Tuesday, December 20, 2011

Federal Regulators – Are They on the Side of Big Business or Are They on the Side of Large Corporations?

Hm, What are the Choices Again?

One of the things that defines Conservatives is their hatred of regulators.  One wonders why.  It cannot be because regulators are effective at regulating, or are aggressive in punishing those who actions violate legal restrictions and the most basic tenets of decency.  In fact, many times regulators just facilitate the improper actions of those whom they purport to regulate.

Case in point is the Securities and Exchange Commission and the Federal Trade Commission.  The SEC brings enforcement action against financial firms.  Their typical modus operandus  is to allow the malefactors to get off with paying a fine and not admitting that they did anything wrong.  Recently a Federal judge was outraged by this in a case where Citibank deliberately sold soon-to-be bad securities to investors and then profited by placing “bets” that the securities would fail.  The SEC extracted a fine from Citibank, along with allowing Citibank to not admit to wrong doing.

The Federal Judge rejected the settlement, calling it ridiculous that a company could allowed to pay hundreds of millions in fines and not admit wrong doing.

In his ruling, the New York judge denounced as "pocket change" a penalty agreed to by Citigroup as part of the settlement, claiming it was paltry compared with losses of more than $700 million suffered by investors in a $1 billion deal called Class V Funding III.

Judge Rakoff also attacked the boilerplate language used in many SEC settlements, where defendants neither admit nor deny wrongdoing.

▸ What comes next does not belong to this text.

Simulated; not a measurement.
{"formula": "Bi2FeIrO8", "space_group": "Cmmm", "property": "magnetic moments under pressure", "method": {"name": "r²SCAN+U (U = 2.5 eV on Fe), from cells of slightly less and more volume with the shape and atoms relaxed, at 0 K", "program": "dft", "known_error": "In our tests of r²SCAN on three strongly magnetic metals, the net moment's fall with pressure was within 12% of the measured one in two of them, but three times too small in YFe₂, and in 29 crystals whose d ln m/d ln V was 1 or more, another meta-GGA found no magnetic order in half, and typically differed by a factor of two in the rest."}, "notes": ["The values leave out spin–orbit coupling.", "The remaining notes are on the crystal's structure and ground state.", "r²SCAN+U can choose the wrong magnetic order, or give one to a crystal that really has none."], "caution": "The crystal's structure or ground state is in some doubt; see the notes after the results.", "structure": {"cell": {"a": 6.749, "b": 6.798, "c": 6.649}, "sites": [["Bi", "4k", 0, 0, 0.2471], ["Fe", "2b", 0.5, 0, 0], ["Ir", "2c", 0.5, 0, 0.5], ["O", "4g", 0.2073, 0, 0], ["O", "4h", 0.217, 0, 0.5], ["O", "8n", 0, 0.3224, 0.2558]], "relaxed_in": "r²SCAN+U (U = 2.5 eV on Fe)", "starting_structure": "a calculated one from the Alexandria database"}, "values": {"log_moment_slope_with_log_volume": 0.67, "hydrostatic_bulk_modulus_GPa": 142}, "ground_state": {"method": "r²SCAN+U", "program": "dft", "energy_above_hull_meV_per_atom": 99, "magnetic_order": "ferrimagnetic", "kind_of_order_is_decided_in_this_method": false}, "notes_on_the_results": {"notes": ["With 2% less and more volume (steps of 0.02 in ln V), and the shape and atoms relaxed, in the same magnetic order, the pressure changes by +2.97 and −2.72 GPa, which is a bulk modulus of 142 GPa. Each 1% of volume changes a by 0.39%, b by 0.49% and c by 0.13%.", "The integral of the spin density's size, which is 0.48 μB per atom, changes by −1.54% when squeezed and by +1.13% when stretched, so d ln m/d ln V is 0.67. The net moment changes by +0.118 and −0.063 μB per formula unit.", "The remaining notes are on the crystal's structure and ground state.", "The crystal's relaxation began in space group P2/m with 12 atoms in the primitive cell, and ended within 0.03 Å of the higher symmetry of space group Cmmm.", "The magnetic order is undecided, since the lowest states are too close to rank with confidence.", "The crystal comes out as a metal with its U, which suits insulators: a U favours moments, and an order of charges or orbitals that would open a gap can be missed.", "The ground state leaves out spin–orbit coupling, which is strong on Ir, and can change or remove the moments, and with them the order and any gap.", "A further run with spin–orbit coupling ended with markedly other moments than the ground state's, which may or may not be the coupling's doing."]}, "run_times": {"this_property": ["r²SCAN+U relaxation in a fixed cell, 7 runs (12 atoms, 576 k-points, spin-polarised): from 40 s (3 steps) to 78 s (5 steps) on 16 vCPUs (AMD EPYC), summing to 7.0 min."]}}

If the allegations were correct, he wrote, "this is a very good deal for Citigroup," saying that it was hard to tell what the SEC got out of the agreement "other than a quick headline."

Instead of taking this admonition as a basis for getting tougher, the SEC is going to fight the judge, and try to continue its practice of protecting banks and other financial institutions from having to admit that what they did was wrong.

Some legal experts expected the SEC to respond to Judge Rakoff by trying to get a tougher settlement out of Citigroup. The agency alleged that the New York company sold slices of the Class V deal to investors in 2007 without disclosing that Citigroup was betting against half the assets in the deal.

Instead, the SEC's staff essentially wants to go over Judge Rakoff's head. If SEC commissioners approve, the agency could appeal the Nov. 28 ruling to the Second Circuit Court of Appeals, people familiar with the situation said. Commissioners are expected to vote on the matter soon.

So not to worry Conservatives, your interests are being taken care of nicely by the SEC staff.  The interests of the public, well that doesn’t really count.

Across town at the Federal Trade Commission, the agency that regulates debt collectors, the results are similar.  One of the few growth industries of late is the debt collection industry, that’s what a prolonged recession will do.  But the debt collection business is characterized by unethical and illegal practices, often highly abusive to people who do not pay their debt simply because they cannot pay their debts. 


At the FTC the number of complaints is rising even as debt itself is shrinking.

The debt-collection industry, booming as many Americans struggle to catch up on their payments or walk away from what they owe, was the subject of a record 164,361 complaints through Dec. 8 of this year, according to the Federal Trade Commission. The total is 17% higher than the 140,036 debt-collection complaints the FTC got for all of 2010.

And the public will be pleased to know that the number of enforcement actions taken by the FTC is double what it used to be.  Well, maybe no so pleased.

Since the start of this year, though, the FTC has launched just four enforcement actions against debt-collection firms under the primary federal law used to oversee the industry. From 2005 to 2010, the average was two cases a year.

That’s right, four whole cases, double the average of two cases per year in prior years.  One can easily imagine the debt collection industry quaking with fear that a 25% rise in enforcement actions could happen next year, meaning there will be five, count em, five enforcement actions.

Now it is true that the FTC does enforce the laws by other methods, but the lack of enforcement actions is clear indication that those in the debt collection industry, like those in the financial sector, have nothing to fear from Federal regulators.  (No one caught Bernie Madoff, he turned himself in when his scheme collapsed.).  So the message to Conservatives is this: 

Keep quiet people, you got a nice thing going.  Make the American public pay attention to what regulators are actually doing and they might notice the lack of protection of their interests.

1 comment:

  1. Conservatives hate government regulation for the same reason that criminals hate the police.